Attempting to follow the ins and outs of the NDP campaign is a bit like trying to watch a horse race in the dark: you can place bets, but the fun ends there. It's an election that has produced no reliable polls and uses a voting system so convoluted and opaque it's almost impossible to make any sort of meaningful prediction regarding who actually has a shot at winning the thing. One has to pity all the poor political reporters across the land being dispatched to "cover" a race which they now openly profess to be analyzing solely on the basis of random hunches and pet theories.

As is fast becoming standard practice, the NDP's new boss will be selected on March 24 via preferential ballot, that fashionable system where voters rank all candidates in numerical order of preference before magical computers tally the final winner. Those New Democrats willing to hork out the $349 delegate fee and head down to the glamorous Metro Toronto Convention Centre ("rated #1 in superior convention services!") are of course welcome to devote their Saturday night to voting the old-fashioned way, but it's estimated that at least 80 per cent of the faithful will have e-balloted well in advance.

Since only 128,251 card-carrying NDPers (or about .3 per cent of the Canadian population) are eligible to vote in the leadership election, it's a near logistical impossibility for any organization beyond the party itself to conduct an accurate poll of likely voters, and even the inaccurate polls, such as the contradictory, self-serving ones released by the Mulcair and Dewar campaigns, are ultimately of little use since they only survey "first" and "second" preferences.

With at least six candidates all polling at over five per cent (if we are to believe the Mulcair-Dewar numbers), the race could easily require at least four rounds of recalculation under the party's very forgiving rules of staggered elimination, meaning the eventual victor is likely to be chosen, in part, by extraordinarily unpredictable variables such as which candidate is fourth-most-popular among Martin Singh's followers.

The good people of Alberta are of course well-versed in the sort of weirdness this system can produce.
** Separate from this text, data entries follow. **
Zn 4.565 8.757 4.036
O 11.043 7.314 4.276
Zn 10.926 12.424 4.327
O 10.61 10.457 4.387
O 5.623 11.932 4.411
O 0.883 10.524 4.543
In 1.38 12.51 4.569
Zn 8.741 10.289 4.705
O 6.978 2.323 4.808
O 1.917 2.071 4.93
Zn 2.668 6.242 4.911
In 7.503 0.35 4.981
In 0.503 3.656 5.181
In 8.857 6.504 5.187
O 1.665 7.877 5.154
O 9.404 4.228 5.33
In 5.643 5.563 5.293
O 4.208 4.036 5.629
Zn 12.381 7.47 5.634
O 8.848 8.605 5.695
Zn 12.112 10.447 5.94
O 11.966 12.431 5.932
O 6.913 6.927 6.009
O 4.651 9.321 6.006
O 12.289 5.532 6.083
O 7.612 11.098 6.129
Zn 4.697 11.473 6.123
O 2.851 12.187 6.059
Zn 5.682 2.842 6.23
Zn 8.215 3.013 6.339
In 6.786 9.005 6.276
Zn 3.235 1.541 6.393
O 8.802 1.074 6.576
O 11.827 2.719 6.597
O 5.185 1.145 6.713
Zn 10.726 1.114 6.792
O 6.647 4.385 6.918
O 2.961 6.338 6.929
O 11.699 8.796 6.919
In 10.645 4.446 7.067
O 9.484 6.272 7.215
In 3.047 8.454 7.152
O 1.648 3.821 7.257
Zn 9.883 8.242 7.34
Zn 3.525 4.469 7.44
O 1.742 9.94 7.705
Zn 8.389 11.947 7.682
In 0.944 5.655 7.788
O 8.954 3.6 8.149
O 2.671 1.516 8.216
O 4.659 11.546 8.196
In 2.437 11.876 8.164
In 0.587 2.203 8.297
In 7.83 5.456 8.334
O 7.085 9.377 8.299
Zn 5.674 0.689 8.527
Zn 0.283 9.007 8.509
O 10.118 11.38 8.463
O 0.499 0.063 8.562
O 10.846 1.544 8.845
O 11.897 4.583 8.822
H 3.998 4.171 8.947
O 1.059 7.241 8.986
Zn 5.38 9.995 8.986
O 7.569 0.425 9.113
O 3.85 8.689 9.121
O 9.423 8.442 9.252
Ga 11.435 12.421 9.28
In 8.884 2.074 9.548
O 6.715 6.733 9.607
Zn 3.267 2.649 9.721
Ga 10.025 10.112 9.751
Ga 7.577 8.435 9.895
O 11.798 9.657 9.959
O 5.029 1.711 10.075
O 9.099 5.535 10.122
Ga 10.827 4.969 10.235
O 1.277 2.201 10.348
Zn 4.895 7.443 10.254
O 2.68 11.665 10.316
Zn 2.947 9.705 10.587
O 6.013 9.105 10.698
Zn 7.869 12.239 10.924
Zn 4.265 0.125 10.992
O 7.592 2.933 11.037
In 1.23 6.865 10.982
Zn 10.224 7.688 10.993
O 8.888 10.592 11.097
O 11.779 11.961 11.074
O 11.587 6.407 11.225
O 9.39 0.994 11.325
Ga 5.694 3.044 11.313
In 1.298 0.248 11.477
O 3.467 7.039 11.534
O 1.379 8.852 11.522
O 3.641 3.36 11.555
O 11.078 3.763 11.639
O 5.796 4.899 11.589
In 7.565 5.931 11.65
O 6.029 12.017 11.644
O 8.395 7.905 11.669
Ga 12.475 10.032 11.677
In 0.558 3.336 11.874
O 1.439 5.19 12.104
Zn 3.872 5.232 12.058
Zn 5.791 10.074 12.314
Ga 10.813 0.497 12.376
O 3.825 9.945 12.426
O 11.133 8.951 12.455

A periodic cell (Ga12HIn24O89Zn36, net moment 1 μB), relaxed in r2SCAN:
162
Lattice="12.5601 0 0 0 12.5601 0 0 0 12.5601" pbc="T T T"
O 3.157 0.593 0.05
O 0.015 1.426 0.165
In 8.676 2.683 0.344
Zn 2.9 8.271 0.343
O 0.939 11.064 0.304
O 5.594 2.257 0.43
Zn 10.806 5.144 0.43
In 9.193 9.756 0.418
O 8.886 4.945 0.505
Ga 6.095 0.498 0.654
In 3.511 2.561 0.983
O 7.827 0.785 1.053
Zn 12.334 7.866 1.064
O 10.274 11.663 1.054
O 7.096 9.918 1.163
O 10.309 1.763 1.348
In 3.087 11.269 1.301
O 1.445 3.269 1.414
O 6.701 6.539 1.436
O 3.714 4.92 1.492
O 11.941 6.034 1.609
O 1.709 7.58 1.713
In 1.615 5.428 1.775
Zn 12.174 11.204 1.782
O 5.231 11.921 1.805
Ga 9.165 0.245 2.189
Ga 7.816 5.215 2.2
Zn 7.425 8.172 2.23
In 12.424 2.105 2.253
O 7.992 3.344 2.327
O 9.32 8.785 2.256
Zn 5.033 5.948 2.423
O 12.273 9.333 2.405
O 3.442 9.6 2.708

As William Poundstone noted in Gaming the Vote, a wonderfully cynical book on the inescapable hopelessness of all electoral systems, instant run-off contests mainly prevent elections from being corrupted by unelectable spoiler candidates by giving the unelectable spoiler candidates an honest chance at winning. The phrase "Stephane Dion Syndrome" is starting to be whispered in increasingly frightened tones.
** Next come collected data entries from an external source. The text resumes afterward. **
Si 7.916 0.591 9.105
Si 11.568 1.78 9.113
Si 3.038 3.027 9.121
Si 6.67 4.242 9.127
Si 1.81 6.709 9.115
Si 5.444 7.909 9.129
Si 9.093 9.126 9.124
Si 0.593 10.33 9.099
Si 4.251 11.574 9.096
Si 10.302 5.457 9.153
Si 3.635 1.184 10.496
Si 7.298 2.393 10.471
Si 10.931 3.597 10.468
Si 2.411 4.869 10.457
Si 6.075 6.088 10.479
Si 9.703 7.315 10.482
Si 1.187 8.53 10.49
Si 4.814 9.758 10.456
Si 8.515 10.957 10.489
Si 12.181 12.132 10.498
Si 5.481 1.765 11.831
Si 9.119 2.981 11.846
Si 0.579 4.243 11.804
Si 4.241 5.471 11.813
Si 7.893 6.722 11.846
Si 11.517 7.927 11.849
Si 2.997 9.181 11.848
Si 6.637 10.383 11.777
Si 1.827 0.536 11.896
Si 10.359 11.531 11.871
Si 1.239 2.427 13.149
Si 4.915 3.624 13.125
Si 8.523 4.856 13.142
Si 12.076 6.061 13.149
Si 3.611 7.329 13.12
Si 7.244 8.611 13.132
Si 9.737 1.161 13.244
Si 6.014 12.109 13.242
Si 10.941 9.721 13.293
Si 2.389 10.895 13.383
Si 1.762 6.682 14.397
Si 11.614 1.856 14.527
Si 3.13 2.958 14.455
Si 6.719 4.26 14.497
Si 5.434 7.954 14.458
Si 7.858 0.515 14.566
Si 10.277 5.47 14.583
Si 9.007 9.242 14.557
Si 4.262 11.464 14.748
Si 0.531 10.268 14.809
Si 2.622 4.9 15.607
Si 9.173 7.241 15.746
Si 7.42 2.444 15.797
Si 6.226 6.187 15.751
Si 11.026 3.671 15.948
Si 12.163 0.118 16.018
Si 3.705 1.24 15.975
Si 1.08 8.222 16.044
Si 4.837 9.531 16.116
Si 8.461 10.985 16.125
O 7.706 6.731 16.345
H 9.986 7.82 16.864
Si 0.871 4.367 17.02
Si 4.191 5.985 17.023
Si 10.104 0.25 17.216
Si 5.631 1.977 17.182
Si 9.331 2.536 17.196
Si 3.179 8.173 17.295
Si 1.856 0.751 17.365
Si 6.751 9.934 17.529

All this impenetrable ambiguity is particularly troubling because the stakes are, in fact, quite high. Current polls notwithstanding, the leader of the NDP will likely be one of only two viable candidates for prime minister in the next federal election, and the genuinely significant philosophical and strategic differences between the various candidates vying to hold that spot that could absolutely have long-term consequences for the future of Canadian political debate.

Yet with such an infinitesimally small segment of the Canadian population involved in a selection process few could summarize without getting winded, it's hardly surprising public name recognition of the seven wannabe-PMs floats (at best) in the high 30s and the most dominant themes of the campaign centre around parochial establishment concerns like French proficiency.
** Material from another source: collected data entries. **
Al -7.1 -6.885 -4.097
Al -9.522 -2.706 -4.082
Al -4.758 -2.75 -4.095
O -6.2 -8.263 -3.252
O -13.571 -6.983 -3.25
O -8.78 -1.233 -3.251
O -10.963 -8.24 -3.242
O -6.427 -5.373 -3.248
O -3.872 -4.111 -3.248
O -11.171 -2.876 -3.249
O -6.376 -2.835 -3.247
O -4.025 -1.31 -3.244
O -8.665 -7.152 -3.143
O -11.35 -5.417 -3.148
O -8.537 -3.906 -3.094
Al -4.769 -5.502 -2.419
Al -7.138 -1.368 -2.416
Al -2.371 -1.38 -2.418
Al -9.535 -5.5 -2.137
Al -9.5 -8.273 -1.918
Al -14.278 -8.244 -1.933
Al -11.931 -4.129 -1.924
Al -7.134 -4.095 -1.913
O -7.854 -8.385 -1.055
O -12.63 -8.346 -1.09
O -5.5 -6.767 -1.09
O -12.849 -5.499 -1.06
O -5.494 -4.245 -1.099
O -3.101 -2.642 -1.098
O -10.431 -1.381 -1.093
O -5.685 -1.37 -1.096
O -10.237 -6.782 -1.033
O -8.059 -5.483 -1.031
O -10.277 -4.244 -1.027
O -7.851 -2.609 -1.048
Al -4.759 -2.752 -0.357
Al -11.917 -6.872 -0.233
Al -7.134 -6.888 -0.232
Al -9.51 -2.737 -0.235

A periodic cell (Al32O48Ru, charge -1, net moment 1 μB), relaxed in HSE06:
81
Lattice="-4.7595 -8.2436 0 -9.5189 0 0 -4.7595 -2.7479 -8.6638" pbc="T T T"
Al -14.305 -8.243 -8.359
Al -9.555 -8.243 -8.401
Al -11.928 -4.111 -8.448
Al -7.188 -4.19 -8.287
O -9.009 -4.113 -7.786
O -6.085 -5.567 -7.695
O -13.373 -9.614 -7.564
O -8.627 -9.61 -7.569
O -11.193 -8.389 -7.572
O -13.521 -6.781 -7.57
O -8.834 -6.741 -7.625
O -11.053 -5.517 -7.622
O -13.533 -4.222 -7.584
O -11.226 -2.613 -7.578
O -15.959 -8.338 -7.538
O -6.439 -2.675 -7.531
Al -11.913 -6.905 -6.721
Al -7.17 -6.812 -6.706
Al -4.747 -2.752 -6.73
Al -9.577 -2.696 -6.738
Al -9.619 -5.393 -6.513
Al -14.251 -5.517 -6.299
Al -16.68 -9.599 -6.236
Al -11.908 -9.609 -6.244
O -7.649 -5.089 -6.194
O -10.346 -3.933 -5.474
O -10.258 -9.753 -5.399
O -15.032 -9.706 -5.402
O -12.671 -8.152 -5.415
O -7.889 -8.161 -5.417
O -10.543 -6.972 -5.439
O -15.185 -6.859 -5.393
O -12.635 -5.614 -5.403
O -5.383 -4.016 -5.422
O -12.823 -2.732 -5.395
O -8.104 -2.681 -5.398
Al -7.039 -4.062 -4.769
Al -14.263 -8.27 -4.562
Al -9.511 -8.255 -4.551
Al -11.921 -4.121 -4.56
Ru -8.645 -5.647 -4.529
Al -11.903 -6.89 -4.09
Al -9.53 -2.762 -4.07
Al -4.738 -2.747 -4.076
Al -6.925 -6.86 -3.943
O -6.427 -2.897 -3.3
O -11.009 -8.275 -3.25
O -6.183 -8.288 -3.207
O -13.542 -7.001 -3.227
O -11.229 -5.398 -3.202
O -3.83 -4.112 -3.22
O -11.188 -2.86 -3.228
O -8.796 -1.265 -3.246
O -4.035 -1.291 -3.217
O -6.269 -5.416 -3.08
O -8.855 -7.082 -3.047
O -8.727 -4.019 -3.016
Al -7.156 -1.41 -2.438
Al -9.596 -5.508 -2.265
Al -4.683 -5.508 -2.344
Al -2.385 -1.384 -2.343
Al -7.151 -4.171 -1.964
Al -14.274 -8.265 -1.895
Al -9.553 -8.266 -1.871
Al -11.904 -4.117 -1.914
O -12.638 -8.356 -1.071
O -7.866 -8.385 -1.057
O -12.829 -5.495 -1.054
O -5.505 -4.239 -1.06
O -3.112 -2.652 -1.059
O -7.862 -2.64 -1.085
O -10.435 -1.389 -1.086
O -5.741 -1.404 -1.143
O -10.294 -6.781 -1.006
O -5.476 -6.8 -1.019
O -8.083 -5.517 -1.041
O -10.296 -4.279 -1.025
Al -9.508 -2.76 -0.283
Al -4.795 -2.748 -0.345
Al -11.935 -6.869 -0.198
Al -7.157 -6.904 -0.229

After I penned a recent article praising the American primary system that's currently being used to select the leader of the Republicans down south, a number of readers angrily retorted that the excessively open nature of U.S. democracy was responsible for exacerbating many of the the worst sins of American political culture, including plutocratic spending, vulgar regional pandering, and crass anti-intellectual populism. And they were right, but so too has the alternative system practiced by the NDP emphasized much of what's most distasteful about the way Canadians have come to govern themselves.

Following Jack Layton's death, I was one of the few people who felt it would be most appropriate for the party to just install his widow as leader, and declare the matter closed for the next four years. It would have been elitist, it would have been undemocratic, and it would have been arbitrary. But at least it wouldn't have pretended to be anything else.